I don’t like watching disgusting things — I have a tendency to get queasy relatively easily — but it’s part of my job. And I can recognize when something gross is happening for a reason. But “Santa Clarita Diet” is a good reminder that roiling your viewers’ stomachs is not always the same thing as eliciting a meaningful reaction. Sometimes disgust is just disgust.
To take a few counterexamples, I didn’t enjoy the climax of the duel between Gregor Clegane (Hafþór Júlíus Björnsson) and Oberyn Martell (Pedro Pascal) in “Game of Thrones,” which ended with the former smashing the latter’s head into a pulp with a single blow from his enormously powerful fist. And I didn’t particularly need to see a dog tearing off Ramsay Bolton’s (Iwan Rheon) jaw after Sansa Stark (Sophie Turner), who had been forced to marry him, defeated him in battle and then executed him by the same means he had used to murder so many others.
But I understood why the show made both of those choices. Martell’s death at the moment when he seems to have won the fight is a shocking reversal and a victory for brute force over cleverness. And for Stark to use Bolton’s own methods was one of the best possible ways for the show to demonstrate how thoroughly she had been compromised and to undercut the sense that her liberation was an unambiguous victory.
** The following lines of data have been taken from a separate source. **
Calculated properties

PBE run on LaSc2S4I (P4/mmm) finished: electron band mass = 0.78 m0
PBEsol run on ScGaAl2O6 (R3) (remark: doubtful) finished: hole conductivity effective mass (directional harmonic mean) = 1.087 m0
r2SCAN run on LaScAl2O6 (I-42m), at 1.5 GPa finished: computed Eg (direct) = 3.511 eV
MACE-MPA-0 (machine-learned potential) run on K2La2Sb2O (Imm2) finished: isotropic shear modulus μ (Hill approximation) = 16.66 GPa, E_VRH = 43.14 GPa
r2SCAN run on SnSiGe2 (P-4m2) (remark: doubtful: the gap is so narrow that the bands may be crossed or inverted) finished: computed Eg (direct) = 0.127 eV
B3LYP run on ordered Sc0.25Ga0.25Al0.5N (P-42m), (001) in-plane biaxial strain of +0.8% finished: computed band-gap energy = 4.78 eV
PBE run on LaNiBN (P4/nmm), (100) in-plane biaxial strain of +1.5% finished: cell length c = 7.609 Å, volumetric mass density = 6.942 g/cm3, mean nearest-neighbor separation = 1.907 Å, shortest bond length from La to its first coordination sphere = 2.574 Å, distance from La to its farthest first-shell neighbor = 3.118 Å, out-of-plane strain ε⊥ for the (100) orientation = -1.528 %; vs experiment: unstrained LaNiBN (tetragonal, P4/nmm): c = 7.59 Å
PBE run on copper monoxide (P4_2/mmc), -1% axial strain in the [100] direction finished: mean atomic volume = 11.2 Å³ per atom; vs experiment: unstrained CuO (C2/c): volume = 10.13 Å³/atom (diffraction)
PBE+D3(BJ) run on SnSSe (C2/m), -2.25% uniaxial strain along [010], other dimensions held finished: E_strain = 4.619 meV atom⁻¹, σ (uniaxial, tension positive) = -2.762 GPa
PBE run on Co2PdNi4 (R-3m) (remark: doubtful) finished: E_form = 0.06 eV per atom
r2SCAN run on Ta2VC3 (I4/mmm), -0.75% biaxial strain in the (001) plane finished: cell length a = 3.075 Å, cell length c = 13.27 Å, volumetric mass density = 11.88 g/cm3, mean nearest-neighbor separation = 2.144 Å, shortest bond length from C to its first coordination sphere = 2.113 Å, distance from C to its farthest first-shell neighbor = 2.328 Å
PBE run on Ge2Sb2Se2Te3 (Cm) (remark: doubtful: it includes the strain energy of another functional's geometry) finished: E_form = -0.10 eV per atom
r2SCAN run on W2TeMoO12 (Pmmm) finished: mean atomic volume = 13.5 Å³ per atom
HSE06@PBE run on In3Ga3S2Se4 (Cm), -3% axial strain in the [100] direction finished: computed band-gap energy = 1.21 eV
PBEsol run on ordered Cd0.25Mg0.5Zn0.25O (Amm2), (001) in-plane biaxial strain of -1.2% finished: mean atomic volume = 13.3 Å³ per atom
Stillinger-Weber (force field) run on CdZn5S3Se3 (Cm) finished: wavenumber of the lowest-lying optical phonon at the Brillouin zone centre (negative if imaginary) = 73.35 cm^-1
WC run on LuScO3 (P3m1) finished: mean atomic volume = 11.7 Å³ per atom
r2SCAN run on diamond cubic Si (Fd-3m) finished: Poisson's ratio (Voigt–Reuss–Hill average) = 0.212, calculated Vickers hardness (empirical relation) = 10.47 GPa, speed of sound (longitudinal, polycrystalline) = 9.054 km/s, S-wave velocity of the polycrystalline material = 5.470 km/s, ΘD (elastic) = 662.0 K; vs experiment: Poisson's ratio = 0.27 (298 K), Knoop hardness = 1150 kgf/mm² (diamond, 300 K), longitudinal speed of sound = 8429 m/s, or 8.429 km/s, transverse speed of sound = 5.41 km/s, Debye temperature = 625 K (approximate value)
HSE06 run on nickelous oxide, sheet, uniaxial strain εyy = +1.6%, y in-plane and ⊥ shortest lattice vector finished: magnetic moment = 0.72 Bohr magnetons per atom
LDA run on VSn2S6 (P-3m1) (remark: doubtful: the average over energy may be far from the value at the Fermi level itself, and can even change the other way) finished: density of states N(E) averaged over approximately EF ± 0.2 eV = 0.320 states/eV per atom
PBEsol run on ordered Sn0.5Ge2.5N4 (R-3m), (11-20) in-plane biaxial strain of -0.8% finished: mean atomic volume = 10.4 Å³ per atom
PBE run on Mg3B5C (Amm2), (010) in-plane biaxial strain of +2.4% finished: computed band-gap energy = 0.00 eV
PET-MAD-S 1.6 (machine-learned potential) run on Sn3CdMgSe5 (Cm) (remark: without LO-TO splitting) finished: highest optical phonon frequency at Γ = 210 cm^-1
r2SCAN run on IrPtSi2 (Pmn2_1) finished: cell length a = 3.549 Å, cell parameter along the b axis = 5.449 Å, cell length c = 6.052 Å, volumetric mass density = 12.59 g/cm3, mean nearest-neighbor separation = 2.403 Å
r2SCAN run on Hf3Nb3C4 (P3m1) finished: volumetric mass density = 10.05 g/cm3, mean nearest-neighbor separation = 2.203 Å, cell length a = 3.232 Å, cell length c = 15.75 Å, mean first-shell distance ⟨R⟩ for the Nb site = 2.222 Å
PET-MAD-S 1.6+D3(BJ) (machine-learned potential) run on In3Ga3AlAs7 (R3m) finished: wavenumber of the lowest-lying optical phonon at the Brillouin zone centre (negative if imaginary) = 28.41 cm^-1
rVV10 run on AlB3N4 (C2/m), (001) in-plane biaxial strain of +0.5% finished: cell length a = 9.180 Å, cell parameter along the b axis = 5.296 Å, cell length c = 6.730 Å, volumetric mass density = 2.544 g/cm3, mean nearest-neighbor separation = 1.506 Å, shortest bond length from N to its first coordination sphere = 1.448 Å
HSEsol run on Ge5SSeTe3 (Cm), +3% uniaxial strain along [010] finished: computed Eg (direct) = 0.897 eV
HSE03 run on tetragonal lead(II) titanate finished: computed band-gap energy = 2.67 eV
PBE run on LiMn2S4 (Fd-3m), -0.75% uniaxial strain along [110] finished: mean atomic volume = 17.0 Å³ per atom
PET-MAD-S 1.6 (machine-learned potential) run on Pb2YTaF12 (C222) finished: mean atomic volume = 14.5 Å³ per atom
PBEsol0 run on ordered Mg0.2Zn0.8O (R3m), (0001) in-plane biaxial strain of +1% finished: computed Eg (direct) = 3.292 eV; vs experiment: Mg0.2Zn0.8O (alloy, Fm-3m): smallest direct gap = 4.73 eV (film, abstract says band gap)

What the vomiting sequence and the sight of Sheila over the body she has ripped open communicate is mostly that the process she’s going through is yucky. I suppose there’s some minor frisson that “Santa Clarita Diet” gets from the juxtaposition of a vomit-encrusted bathroom, some really gory entrails, the supposed tidiness of Sheila and Joel’s suburban life and the upscale fantasy homes they sell, and her increased sex drive. There’s bile and sinew and intestines lying behind all of our desires. But “Santa Clarita Diet” seems too lightweight to support much true darkness; “the show is offering us a series of barf jokes, not a “Hannibal”-style vivisection of the soul or a “Walking Dead”-style meditation on the breakdown of society.
Maybe “Santa Clarita Diet” will get there, or at least someplace a little bit more interesting. But with so much other television to watch, I won’t be joining the show on its particular journey. Instead, “Santa Clarita Diet” will stand as a reminder that the license outlets such as Netflix give to creators, whether it’s to make episodes longer or shorter than the standard run time, or to be explicitly sexual, explicitly violent or explicitly disgusting aren’t always meaningful. Watching Sheila wander around her kitchen cheerfully eating raw hamburger from a Styrofoam tray is more unsettling than looking at the queasier wreckage of her purging and bingeing.